### Try it
List every entry under "MARKET ROUNDUP" in the article about Greece and its European creditors, giving the name of each and the level it moved to.

Is Greece Greasing the Gears for a Deal With Its European Creditors?



MARKET ROUNDUP
Dow -42.17 to 18,037.97
S&P 500 -8.77 to 2,108.92
Nasdaq -31.83 to 5,060.25
10-YR Yield +.007 to 1.924%
Gold +$26.50 to $1,201.50
Crude Oil -$0.37 to $56.78

Is Greece greasing the gears for a deal with its European creditors?
That’s what markets started betting on today, after Prime Minister Alexis Tsipras sidelined his controversial Finance Minister Yanis Varoufakis. Specifically, he boosted the negotiating role of a deputy foreign minister and changed the responsibilities of two other Greek representatives.

The moves are a clear attempt to placate European officials fed up with the fiery and controversial Varoufakis. And they had the desired effect — sending Greek stocks and bonds sharply higher on the day. That buying spilled over into the euro currency and U.S. stocks, both of which advanced sharply.
What’s the problem with Varoufakis? In the words of euro-zone finance ministers, he’s a “time-waster, gambler, and amateur,” according to media reports. Talks in Latvia late last week devolved into a finger-pointing session, with Varoufakis taking the brunt of Europe’s anger.
Greece needs to come up with 1.5 billion euros for pensioners and employees this week.
It’s not like Greece has time to fiddle while Athens’ finances burn. The country has to pay 1.5 billion euros to pensioners and employees this week, and it needs to cough up another 200 million euros to the International Monetary Fund (IMF) in early May.
Plus, signs are emerging that Greece’s hard-line negotiating stance is losing favor with the country’s citizens. Two new polls in Greece suggest they want Tsipras to strike a more conciliatory tone to get a deal done and keep Greece in the euro currency union.

### Provided data
The numbers that follow are not calculations or measurements: all are machine-learned estimates of what the specified method would give. Some random noise has been added.

For reference, the surrogate HSE06 neutral-pair binding energy (positive when the pair is more stable than its separate neutral parts) for a single Se atom replacing Ge next to substitutional Mn on the Si site in SiGe (F-43m) is 2.23 eV.
In this work, the neutral-pair binding energy for one Zr atom in an interstitial position and O on a host lattice site side by side in Si (Fd-3m) at the surrogate HSE06 level is about 2.5 eV.
[surrogate r2SCAN+rVV10] The relaxed separation work for the interface between In(101) and anti-anatase-type Mo2N(100) containing 8.9 B atoms per square nanometre (remark: this method has passed no lab check, and failed one on pairs that react) is about 1.26 J/m2.
We report the surrogate r2SCAN segregation energy (final minus initial energy as the dopant leaves the semiconductor interior for the best interface site) for ZrSi2 on Ge(110) with an interstitial Fe atom at the interface (remark: an idealized interface) as -4.09 eV.
The entry for an extra Nb atom between lattice sites trapped at a vacant C site in 3C-SiC records the surrogate HSE06 pairing energy (isolated neutral defects minus neutral pair, positive if bound) as 4.2 eV.
The surrogate r2SCAN prediction for the interfacial work of separation of the Cu(111)/LiF(110) (rock salt structure) interface after the addition of a sheet density of 8.1e14 S atoms per cm² (remark: not checked against measurements) is 0.2 J/m2.
Note that the surrogate r2SCAN separation energy per unit area (after relaxation, impurity kept on the side that minimizes the energy) for the Ga(010)/MgF2(100) (rutile structure) interface after the addition of 2.7e14 H atoms per square centimetre (remark: not checked against measurements) is 0.03 J/m2.
Surrogate r2SCAN puts the best-site segregation energy (interface minus semiconductor interior) for an extra Mn atom between lattice sites located at the Si(001)/CaAl2 (relaxed from COD 1010450) boundary (remark: an idealized interface) at -1.3 eV.
With the surrogate HSE06 functional, the neutral-pair binding energy for the nearest-neighbour configuration of Bi substituting for O and Si on the O sublattice in SnO2 works out to -1.63 eV.
For a system consisting of an interstitial Pt atom in the interfacial region of amorphous Tb2O3/Si(001) (remark: an idealized interface; a learned potential made the glass), the surrogate r2SCAN dopant segregation energy is about -2.07 eV.

Machine-learning estimates, not calculations

PtAl (100) on a Pt (110) substrate by ML-predicted r2SCAN+rVV10 => interface separation energy 3.77 J m-2
TiAl(101) on C-ended W2C(110) (ζ-Fe2N structure) by ML-predicted r2SCAN+rVV10 (remark: this method has passed no lab check, and failed one on pairs that react) => work of interfacial separation per unit area 3.69 J m-2
Fm-3m PtIn2(111) on P63/mmc Al5C3N(0001) by ML-predicted r2SCAN+rVV10 (remark: this method failed a lab check: work of separation) => interface separation energy 0.68 J m-2
LaB6 (111) on a Na (110) substrate by ML-predicted r2SCAN+rVV10 => interface separation energy 0.94 J m-2
Pmmn Ag3Sn(100) on P-6m2 WC(10-10) by ML-predicted r2SCAN+rVV10 => interface separation energy 2.03 J m-2
AlN (0001)A on a SnSe (100) [Pnma] substrate by ML-predicted r2SCAN+rVV10 => interface separation energy 1.6 J m-2
tetragonal ZrO2 (101) on a Cu2ZnSiS4 (010) substrate by ML-predicted r2SCAN+rVV10 => interface separation energy 0.8 J m-2
Fm-3m NdTe(100) on I4/mmm MoSi2(001) by ML-predicted r2SCAN+rVV10 => interface separation energy 1.87 J m-2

Surrogate-model predictions

| compound | theory | remark | interface separation energy [J m⁻²] |
|---|---|---|---|
| antifluorite Ir2P(100) on tetragonal MoB(001) | ML-r2SCAN+rVV10 | - | 5.69 |
| cubic Ir(110) on cubic PtP2(110) | ML-r2SCAN+rVV10 | this method failed a lab check: work of separation | 3.94 |
| Fdd2 Y3Ge5(001) on P63/mmc Ho(10-10) | ML-r2SCAN+rVV10 | - | 2.59 |
| Pbcn FeAl3Si2(100) on I4/m Nb5Te4(110) | ML-r2SCAN+rVV10 | - | 0.92 |
| cubic LaH2(111) on rhombohedral NaLuS2(0001) | ML-r2SCAN+rVV10 | this method failed a lab check: work of separation | 0.54 |
| cubic ScPd3(100) on trigonal La2O2S(01-11) | ML-r2SCAN+rVV10 | this method failed a lab check: work of separation | 1.57 |
| tetragonal TaAs(103) on orthorhombic Pd7Se4(100) | ML-r2SCAN+rVV10 | - | 2.09 |
| Pm-3m SrMg(100) on I4/mmm MoSi2(101) | ML-r2SCAN+rVV10 | - | 2.55 |
| fcc Cu(100) on cubic NiMnSb(100) | ML-r2SCAN+rVV10 | - | 2.76 |
| hexagonal C(0001) on monoclinic BaBiO3(10-1) | ML-r2SCAN+rVV10 | this method failed a lab check: work of separation | 0.35 |
| C2/m CuAl(11-2) on Cmcm FeAl6(100) | ML-r2SCAN+rVV10 | - | 2.73 |
| TiSi2(010) (Cmcm) on orthorhombic CaCl2(100) | ML-r2SCAN+rVV10 | this method failed a lab check: work of separation | 0.62 |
These calculated values have been blurred a little, so none is exact.

Method: approximate PBE0; property: association energy ((V(O)-V(O))^{0} from V(O)^{0} + V(O)^{0}, positive means attraction); structure: an oxygen divacancy in monoclinic hafnia; value: about 0.03 eV.
Approximate HSE06 association energy ((S(As)-V(As))^{0} from S(As)^{+1} + V(As)^{+1} + 2 e⁻, positive means attraction) for a defect pair of S replacing As and an As vacancy in CuAu-I ordered In0.5Ga0.5As (ordered alloy): about 0.07 eV.
At the approximate HSE06 level, the association energy ((Sn(Hf)-Ta(Hf))^{-2} from Sn(Hf)^{-2} + Ta(Hf)^{0}, positive means attraction) for a defect pair of Sn replacing Hf and Ta replacing Hf in monoclinic hafnia (P2_1/c, #14) (remark: some electrons of Sn_Hf–Ta_Hf(-2) may be the host's own) is -0.2 eV.
The value we adopt for the approximate HSE06 association energy (EF = Ev + Eg/2, positive means attraction) of a defect pair of P replacing Si and Sn replacing Ge in zinc blende Si0.5Ge0.5 (ordered alloy) (remark: P_Si–Sn_Ge(+1) can rearrange into a lower defect; P_Si(+1) can rearrange into a lower defect; Sn_Ge(0) can rearrange into a lower defect) is 0.11 eV.
Next is a defect pair of Mg replacing Si and S replacing O in quartz (silica) (P3_221, #154) (remark: the host may rearrange around Mg_Si(+1); a lower state of Mg_Si(+1) may be missing), where approximate r2SCAN puts the association energy ((Mg(Si)-S(O))^{+2} from Mg(Si)^{+1} + S(O)^{+1}, positive means attraction) at about 5.9 eV.
Approximate r2SCAN puts the association energy ((Sc(Hf)-Y(Hf))^{-2} from Sc(Hf)^{-1} + Y(Hf)^{-1}, positive means attraction) for a defect pair of Sc replacing Hf and Y replacing Hf in monoclinic hafnia at 0.2 eV.
Going by approximate PBE0, the association energy ((Al(Si)-Al(Si))^{-1} from Al(Si)^{-1} + Al(Si)^{0}, positive means attraction) for Al on Si's site next to Al on Si's site in alpha-quartz SiO2 (P3221) should be 0.33 eV.
Result for a defect pair of Si replacing Sc and a Sc vacancy in cubic scandia (remark: the host may rearrange around Si_Sc–v_Sc(+2); the host may rearrange around v_Sc(+1)), approximate HSE06 level, association energy ((Si(Sc)-V(Sc))^{+2} from Si(Sc)^{+1} + V(Sc)^{+1}, positive means attraction): about 1.29 eV.
When a defect pair of N replacing O and an interstitial H atom in hafnia (HfO2) (Pca2_1, #29) (remark: the host may rearrange around N_O–H_i(+6); N_O–H_i(+6) may not be converged; the host may rearrange around N_O(+5); N_O(+5) may not be converged) is treated with approximate r2SCAN, the association energy ((N(O)-H(i))^{+6} from N(O)^{+5} + H(i)^{+1}, positive means attraction) is about -0.51 eV.
The table lists the approximate PBE0 association energy ((F(O)-La(Zr))^{+1} from F(O)^{+1} + La(Zr)^{0}, positive means attraction) for F on O's site next to La on Zr's site in ZrSiO4 (I41/amd) as -0.13 eV.
Note on Hf on In's site next to Mo on In's site in bixbyite In2O3 (Ia-3): association energy ((Hf(In)-Mo(In))^{+3} from Hf(In)^{+1} + Mo(In)^{+2}, positive means attraction) with approximate HSE06 is about -0.6 eV.
Property: association energy (n-type limit, EF = Ec, positive means attraction); system: a defect pair of Cl replacing O and Cl replacing O in β-gallium(III) oxide; approximate HSE06 value: about -0.23 eV.
Within the approximate HSE06 approximation, the association energy ((V(Sn)-V(Sn))^{-4} from V(Sn)^{-2} + V(Sn)^{-2}, positive means attraction) for a tin divacancy in tetragonal tin monoxide (remark: v_Sn–v_Sn(-4) may not be converged) takes the value -0.54 eV.
Q: What is the approximate HSE06 association energy ((In(Zn)-Mg(Zn))^{+1} from In(Zn)^{+1} + Mg(Zn)^{0}, positive means attraction) for a defect pair of In replacing Zn and Mg replacing Zn in B4 zinc oxide? A: -0.10 eV.
Evaluating the association energy ((N(O)-N(O))^{-2} from N(O)^{-1} + N(O)^{-1}, positive means attraction) for a defect pair of N replacing O and N replacing O in ordered Hf0.5Zr0.5O2 (Pc, #7, ordered alloy) with approximate PBE0 gives 0.11 eV.

Estimated by a model fitted to DFT

A defect pair of a C antisite on the Si site and a substitutional Zn impurity at the C site (C_Si–Zn_C) in 3C-SiC [F-43m] was studied in ML-estimated HSE06 hybrid DFT, where its binding energy Eb ((C_Si–Zn_C) (q = +2) formed from C_Si (q = 0) + Zn_C (q = +2), > 0 is attractive) equals 2.26 eV.
A defect pair of a substitutional As impurity at the O site and a substitutional Mg impurity at the Hf site (As_O–Mg_Hf) in monoclinic HfO2 [P2_1/c] was studied in ML-estimated HSE06 hybrid DFT, where its binding energy Eb ((As_O–Mg_Hf) (q = +1) formed from As_O (q = +3) + Mg_Hf (q = -2), > 0 is attractive) equals 3.1 eV.
Within estimated HSE06 hybrid DFT, a defect pair of a substitutional Te impurity at the O site and a substitutional Ti impurity at the Ga site (Te_O–Ti_Ga) in monoclinic Ga2O3 is found to have a binding energy Eb ((Te_O–Ti_Ga) (q = +5) formed from Te_O (q = +4) + Ti_Ga (q = +1), > 0 is attractive) of -0.94 eV.
Within ML-HSE06 hybrid DFT, a defect pair of a substitutional Fe impurity at the Ga site and a substitutional Re impurity at the Ga site (Fe_Ga–Re_Ga) in wurtzite GaN [P6_3mc] is found to have a binding energy Eb ((Fe_Ga–Re_Ga) (q = 0) formed from Fe_Ga (q = 0) + Re_Ga (q = 0), > 0 is attractive) of 0.61 eV.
Machine-learning estimates, not calculations

Task: estimate the ML-estimated HSE06 result for a chromium atom at an interstitial site beside carbon on the hafnium site in baddeleyite-type HfO2.
Answer: binding energy (positive if they attract) (C_Hf(0) + Cr_i(+4) → C_Hf–Cr_i(+4)) 2.37 eV

Q: What does estimated HSE06 give for the Li_i defect as a nearest neighbour of Cd on the Si sublattice in diamond cubic Si (Fd-3m)?
A: The binding energy for E_F pinned at the conduction band's bottom is 1.15 eV.

Q: What does surrogate HSE06 give for the Al_Si-O_i complex in α-quartz SiO2?
A: The binding energy (positive if they attract) (Fermi level at the conduction band's bottom) is -1.47 eV.

Q: What does estimated HSE06 give for Si substituting for Ge adjacent to the Ti-on-Ge substitution in Ge-I?
A: The complex binding energy with E_F at the conduction band's bottom is -0.01 eV.

Q: What does ML-HSE06 give for the V_Ga defect paired with substitutional Ag on the Zn site at nearest-neighbour distance in crystalline InGaZnO4, with Ga and Zn ordered in rows?
A: The binding energy (positive if they attract) (Ag_Zn(+1) + v_Ga(0) + h⁺ → Ag_Zn–v_Ga(+2)) is 1.4 eV.

Q: What does surrogate HSE06 give for the N_O-C_i complex in monoclinic ZrO2 (P21/c)?
A: The equilibrium binding energy at mid-gap is 2.5 eV.

Task: estimate the surrogate HSE06 result for the nearest-neighbour configuration of the Na_Zn substitutional defect and the Li interstitial in zinc-blende ZnS (F-43m).
Answer: association energy for Na_Zn(-1) + Li_i(+1) → Na_Zn–Li_i(0) 0.68 eV

Q: What does ML-HSE06 give for Y substituting for Ti next to interstitial Be in rutile TiO2?
A: The binding energy of the +1 complex is 0.09 eV.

### Response box
- Dow: 18,037.97
- S&P 500: 2,108.92
- Nasdaq: 5,060.25
- 10-YR Yield: 1.924%
- Gold: $1,201.50
- Crude Oil: $56.78